I received an unexpected visit from an old acquaintance - Depression. Depression and I have had a love/hate relationship for years. We had a full blown tryst back in the late '80s when several life changing experiences converged, picking me straight up out of my universe and slamming me down into the abyss.
The abyss is dark, and it is lonely. But it also peaceful. The abyss envelopes you with a profound heaviness, keeping emotions at bay. And that is exactly what you want when the emotions are too big to handle and the voices in your head won't shut up.
Today when Depression rode into town, I wasn't particularly glad to see him, but I invited him in for a spell. We reminisced a bit, just like old times. Depression may be a lousy house guest, but he is familiar. And there is comfort in the familiar. Sort of like an abusive lover. You hate him for hurting you, and you hate yourself for staying with him, but as least you know how he operates.
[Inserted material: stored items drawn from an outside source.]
Approximate values: calculated results with some random noise added.

For Ti on Hf's site next to Y on Hf's site in HfZrO4 (Pc, an ordered alloy), approximate DFT-HSE06 gives the transition level above valence band (0/-1) as 0.67 eV.
The approximate DFT-HSE06 value of the transition level above valence band (+2/+1) for a Ti-on-Ga substitution paired with the H interstitial in β-Ga2O3 (C2/m) is about 3.50 eV.
Our approximate DFT-r2SCAN estimate of the transition level above valence band (-1/-2) for Zn on Ga's site next to a vacancy of Ga in zinc-blende GaAs (F-43m) (remark: the host may rearrange around Zn_Ga–v_Ga(-1); Zn_Ga–v_Ga can rearrange into a lower defect) is 0.8 eV.
Question: For a missing Zr atom paired with the H interstitial in ordered Hf0.5Zr0.5O2 (Pc, long-range-ordered alloy), what is the transition level above valence band (-1/-3) in approximate DFT-HSE06? Answer: 1.39 eV.
The approximate DFT-HSE06 result for the transition level above valence band (+3/+1) of Ge on Si's site next to S on O's site in alpha-quartz SiO2 (P3221) (remark: Ge_Si–S_O(+3) may not be converged; the host may rearrange around Ge_Si–S_O(+3)) is about 0.50 eV.
The transition level above valence band (+1/0) that approximate DFT-HSE06 assigns to a C-on-O substitution paired with a Ga-on-Si substitution in low quartz (SiO2) (remark: C_O–Ga_Si(+1) has rearranged away from the named sites; C_O–Ga_Si can rearrange into a lower defect) is about 4.06 eV.

Estimated by a model fitted to DFT

At the ML-HSE06 hybrid DFT level, the S-Hf pair (SO–HfZr) in zircon (ZrSiO4) shows a pairing energy (positive = bound) for Hf_Zr^× + S_O^× -> (Hf_Zr–S_O)^× of 0.03 eV. At the ML-HSE06 hybrid DFT level, the O-Cl pair (O_i–Cl_i) in wurtzite gallium nitride shows a pairing energy (positive = bound) for Cl_i^• + O_i^× -> (Cl_i–O_i)^• of 0.94 eV. According to ML-predicted HSE06 hybrid DFT, Ti on Hf's site next to interstitial Co in monoclinic HfO2 (space group P21/c) has a pairing energy (positive = bound) for neutral defects of 1.06 eV. At the ML-estimated HSE06 hybrid DFT level, migration of the Co interstitial in titanium dioxide (TiO2) (space group P42/mnm) (rutile, q = +1) shows a migration barrier of 0.82 eV. According to ML-predicted HSE06 hybrid DFT, the Mn-C pair (MnGa–CGa) in beta-gallium(III) oxide (remark: shallow levels aren't counted) has a (0/+1) donor level above the valence band of 2.34 eV. At the surrogate r2SCAN meta-GGA level, migration of the Ta interstitial in cadmium telluride (CdTe) (space group F-43m) (zinc-blende, q = +4) shows a migration barrier of 1.47 eV. According to ML-HSE06 hybrid DFT, a defect pair of interstitial vanadium and interstitial H in zinc-blende GeSi (ordered mixed crystal) (remark: shallow levels aren't counted) has a (0/+1) donor level above the valence band of 0.54 eV. At the surrogate HSE06 hybrid DFT level, the Br-B pair (BrSi–BC) in 4H-silicon carbide shows a pairing energy (positive = bound) for E_F = E_v + E_g/2 of 1.77 eV.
Surrogate-model predictions

hafnon (hafnium silicate), Sb–Na defect pair (Sb_Si–Naᵢ) by ML-estimated HSE06 hybrid DFT (remark: shallow levels aren't counted) => transition level above valence band (+2/0) 4.19 eV
HfO2 (Pca21), Mo on Hf's site next to S on O's site by surrogate HSE06 hybrid DFT (remark: shallow levels aren't counted) => transition level above valence band (+6/+4) 1.01 eV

Approximate values: calculated results with some random noise added.

For a Mg-for-Hf substitution next to a Mg-for-Hf substitution in o-HfO2 (Pca21) (remark: the host may rearrange around Mg_Hf(0)), the binding energy (Mg(Hf)′′ + Mg(Hf)^{×} → (Mg(Hf)–Mg(Hf))′′, positive if bound) expected from approximate r2SCAN is about 1.0 eV.
Approximate HSE06 with spin–orbit coupling n-SBH change for Al for Si in plane 4 (site 1, with 1 Ge and 3 Si as neighbours) at a contact of amorphous Ti0.50(Si,Ge)0.50 on Si0.5Ge0.5, sample 3: 0.73 eV.
Property: charge-state transition level (+3/+2) referenced to the VBM; system: a F-for-O substitution next to a C-for-O substitution in sapphire (Al2O3); approximate PBE0 value: about 3.17 eV.
This section concerns SiGe(110) covered by Zn, whose hole Schottky barrier in approximate r2SCAN with HSE06 band edges is 0.67 eV.
The binding energy (neutral defects, positive if bound) that approximate HSE06 assigns to As on Si's site next to O on C's site in 4H-SiC (P63mc) is 1.61 eV.
Within the approximate HSE06 approximation, the metastable charge-state transition level (+4/+3) under the CBM for a vacancy of O next to a vacancy of O in rhombohedral LaAlO3 (R-3c) takes the value 1.84 eV.
If you need the energy barrier for three-dimensional migration for interstitial vanadium diffusion in zinc blende ZnTe (q=0, unpaired electrons: 3) (remark: The search reached its limit of time before it had tried every likely hop, so a lower path is likelier than usual; In r2SCAN, at the highest saddle, a mostly filled level lies 0.31 eV above the host's conduction edge, so with that method's gap the defect may not hold this charge there; If the spin changes on the way, to 5 unpaired electrons, the barrier in r2SCAN could be as low as 0.73 eV; If the spin changes on the way, to 5 unpaired electrons, the barrier in HSE06 could be as low as 0.82 eV), approximate r2SCAN gives about 0.94 eV.
Q: What is the approximate HSE06 binding energy (C(Al)′′ + Ca(Al)′ → (C(Al)–Ca(Al))′′′, positive if bound) for a Ca-for-Al substitution next to a C-for-Al substitution in α-Al2O3 (remark: the host may rearrange around C_Al(-2))? A: 0.4 eV.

Eventually you must part ways.
Depression isn't going to stay long this time around. Already we are planning for his departure. He hasn't finished packing yet, but his keys are sitting on top of the piano by the door. Seems Depression doesn't want to stand outside with me, soaking up the warmth of the sun and feeling the breeze blow through his hair. Depression doesn't want to feel alive, and I'm not dead yet. So Depression will be leaving soon. We'll share a few more tears before he goes. I'll pry his cold arms from around my shoulders and bid him farewell. And then I'll go stand in the sun.